For the shortcomings of an unstable clustering effect and low accuracy caused by the manual setting of the two parameters Eps and MinPts of the DBSCAN (density-based spatial clustering of applications with noise) algorithm, this paper proposes an adaptive determination method for DBSCAN algorithm parameters based on the K-dist graph, noted as X-DBSCAN. The algorithm uses the least squares polynomial curve fitting method to fit the curve in the K-dist graph to generate a list of candidate Eps parameters and uses the mathematical expectation method and noise reduction threshold to generate the corresponding MinPts parameter list.
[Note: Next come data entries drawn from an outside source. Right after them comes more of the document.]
Cd2SeTe (space group P3m1), neutral Cd-on-Te antisite, under +1.5% of biaxial strain in the (0001) plane, 36-atom cell, from the pure elements / DFT (PBE) (remark: doubtful) / formation energy: 2.62 eV
In7Te10 (space group R32, rhombohedral), neutral vacant tellurium site (site 5 of 5), 34-atom host supercell, In-rich regime / DFT (r2SCAN) (remark: doubtful: it includes the strain energy of another functional's geometry) / formation energy: 1.15 eV
YTiSi (space group P4/nmm), neutral Ti vacancy, 24-atom cell, from the pure elements / MACE-MPA-0 (machine-learned potential) / formation energy: 1.96 eV
TaWS4 (space group P-6m2, hexagonal), neutral vacant tungsten site, 24-atom supercell, elemental reference states / PBE+D3(BJ) / formation energy: 6.34 eV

LaNiBP(100) surface [P4/nmm, #129], 12.1 Å thick film
functional: r2SCAN
E$_{vac}$ − E$_{F}$: 3.26 eV

ZnSiTe$_{3}$ [R3m, #160], 2D sheet, 2 monolayers
functional: rev-vdW-DF2
remark: doubtful
E$_{vac}$ − E$_{F}$: 5.01 eV

RuPt(11$\bar{2}$0) surface [P$\bar{6}$m2, #187], 6.8 Å thick film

According to the clustering results of each group of parameters in the Eps and MinPts parameter lists, a stable range of cluster number changes is found, and the MinPts and Eps corresponding to the maximum K value in the stable range are selected as the optimal algorithm parameters. The optimality of this parameter was verified using silhouette coefficients. A variety of experiments were designed from multiple angles on the artificial dataset and the UCI real dataset. The experimental results show that the clustering accuracy of X-DBSCAN was 21.83% and 15.52% higher than that of DBSCAN on the artificial and real datasets, respectively. The X-DBSCAN algorithm was also superior to other algorithms through comprehensive evaluation and analysis of various clustering indicators. In addition, experiments on four synthetic Gaussian datasets of different dimensions showed that the average clustering indices of the proposed algorithm were above 0.999. The X-DBSCAN algorithm can select parameters adaptively in combination with the characteristics of the dataset; the clustering effect is better, and clustering process automation is realized.